QUESTIONS:
1. Which .zst file does the benchmark in the clippy lint diff load with include_bytes!?
2. Using the comments in the clippy lint diff, explain in one or two sentences when decompressed_size should not be referenced and what it is set to in that case.

EXCERPTED PASSAGE:
++++

Fix some pedantic clippy lints and improve code style and small allocations

benches/decode_all.rs

@@ -3,12 +3,12 @@ use ruzstd::decoding::FrameDecoder;
 
 fn criterion_benchmark(c: &mut Criterion) {
     let mut fr = FrameDecoder::new();
-    let mut target_slice = &mut vec![0u8; 1024 * 1024 * 200];
+    let target_slice = &mut vec![0u8; 1024 * 1024 * 200];
     let src = include_bytes!("../decodecorpus_files/z000033.zst");
 
     c.bench_function("decode_all_slice", |b| {
         b.iter(|| {
-            fr.decode_all(src, &mut target_slice).unwrap();
+            fr.decode_all(src, target_slice).unwrap();
         })
     });
 }

src/bin/zstd.rs

@@ -68,8 +68,8 @@ fn decompress(flags: &[String], file_paths: &[String]) {
                 })) => {
                     eprintln!("Found a skippable frame with magic number: {magic_num} and size: {skip_size}");
                     tracker.file_pos = f.stream_position().unwrap();
-                    tracker.file_pos += skip_size as u64;
-                    f.seek(SeekFrom::Current(skip_size as i64)).unwrap();
+                    tracker.file_pos += u64::from(skip_size);
+                    f.seek(SeekFrom::Current(i64::from(skip_size))).unwrap();
                     continue;
                 }
                 other => other.unwrap(),

src/blocks/block.rs

@@ -34,10 +34,10 @@ pub struct BlockHeader {
     pub last_block: bool,
     pub block_type: BlockType,
     /// The size of the decompressed data. If the block type
-    /// is [BlockType::Reserved] or [BlockType::Compressed],
+    /// is [`BlockType::Reserved`] or [`BlockType::Compressed`],
     /// this value is set to zero and should not be referenced.
     pub decompressed_size: u32,
-    /// The size of the block. If the block is [BlockType::RLE],
+    /// The size of the block. If the block is [`BlockType::RLE`],
     /// this value will be 1.

++++

DATA EXTRACT:

## SrCaRu2O6 (space group I-42m), -1.2% biaxial strain in the (001) plane
PBE results
volume: 11.9 Å³ per atom

## Na2HCl (space group R-3m)
LDA results
volume: 17.2 Å³ per atom

## Sr2TaSnO6 (space group P4/mmm), at a pressure of 2.5 GPa
PBE results
volume: 13.9 Å³ per atom

## niccolite (nickel monoarsenide)
AM05 results
volume: 13.7 Å³ per atom
lab value: volume 14.07 Å³/atom (diffraction)

## ZnGa6SiN8 (space group Pm)
MACE-MPA-0+D3(BJ) (machine-learned potential) results
volume: 11.2 Å³ per atom

## Na3GdAu2In6 (space group P6_3/mmc)
PBE+U results
volume: 26.2 Å³ per atom

## In3Ga3P4Sb2 (space group Cm)
PBEsol results
volume: 25.4 Å³ per atom

## HgZnSSe (space group R3m), ε_biax = +2% in the (0001) plane
PBE results
volume: 25.7 Å³ per atom

## LaTiGa4 (space group P6/mmm)
PBEsol results
volume: 18.9 Å³ per atom

## baddeleyite (zirconium oxide), ε_biax = +1.5% in the (001) plane
rigid-ion Morse (force field) results
volume: 12.0 Å³ per atom
lab value: unstrained ZrO2 (P21/c): volume 11.73 Å³/atom (298 K, diffraction)

## MgZnSiO4 (space group C2/m), -2% uniaxial strain along [010]
PBE results
volume: 10.9 Å³ per atom

## Nb5MoC3N3 (space group P3m1), +0.75% biaxial strain in the (0001) plane
SevenNet-l3i5 (machine-learned potential) results
volume: 11.1 Å³ per atom

## MnCu2As (space group I41/amd)
PBE results
volume: 13.8 Å³ per atom

## alpha-cadmium(II) sulfate, ε_biax = +3% in the (100) plane
PET-OMat-S (machine-learned potential) results
volume: 13.5 Å³ per atom
lab value: unstrained CdSO4 (Pmn21): volume 12.12 Å³/atom (diffraction)

## MgScAlO4 (space group R3m), +1.6% uniaxial strain along [11-20]
PBEsol results
volume: 10.8 Å³ per atom

## PbSn (space group R-3m), started as R3m
r2SCAN+rVV10 results
volume: 30.4 Å³ per atom

## chalcopyrite-type zinc tin antimonide
r2SCAN results
volume: 31.5 Å³ per atom

## Cu4In3AlO8 (space group P2/m), at a pressure of 4 GPa
r2SCAN results
volume: 12.4 Å³ per atom

## Mg3O2Se (space group P-3m1)
WC results
volume: 13.0 Å³ per atom

## BaPbZrRuO6 (space group P4mm)
SevenNet-0 (machine-learned potential) results
volume: 14.3 Å³ per atom

## Nb2TiN3 (space group P2/m)
PET-OMat-S (machine-learned potential) results
volume: 10.6 Å³ per atom

## GeSi7C8 (space group P3m1)
SevenNet-l3i5 (machine-learned potential) results
volume: 10.7 Å³ per atom

## body-centered cubic vanadium metal
MACE-MPA-0 (machine-learned potential) results
volume: 13.2 Å³ per atom
lab value: volume 13.72 Å³/atom (diffraction)

## Co2AgCu3 (space group Pm)
RPBE results
volume: 13.2 Å³ per atom

## Mg3Cd4HgSe8 (space group Pm), ε_biax = +2% in the (010) plane
LDA results
volume: 26.9 Å³ per atom

## Ca3AsSb (space group Pm-3m), ε_[110] = -2.4%, uniaxial
PBE+D3(BJ) results
volume: 31.4 Å³ per atom

## dimagnesium silicate (space group Fd-3m)
PBEsol+D3(BJ) results
volume: 9.2 Å³ per atom
lab value: volume 9.36 Å³/atom (diffraction)

## Mg2Cu3O5 (space group Imm2)
PBEsol results
volume: 10.5 Å³ per atom

## ZrWN (space group Cm)
PET-MAD-S 1.6 (machine-learned potential) results
volume: 13.7 Å³ per atom

## SiGe (space group P-3m1)
PBEsol results
volume: 21.4 Å³ per atom

## BaPbHf2O6 (space group Pmm2)
LDA results
volume: 13.8 Å³ per atom

## tantalum(IV) telluride (space group P6_3/mmc)
r2SCAN+rVV10 results
volume: 27.1 Å³ per atom
lab value: TaTe2 (C2/m): volume 26.32 Å³/atom (diffraction)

++++

ANSWERS TO THE TASKS:
1. ../decodecorpus_files/z000033.zst

2. It should not be referenced if the block type is BlockType::Reserved or BlockType::Compressed. In that case the value is set to zero.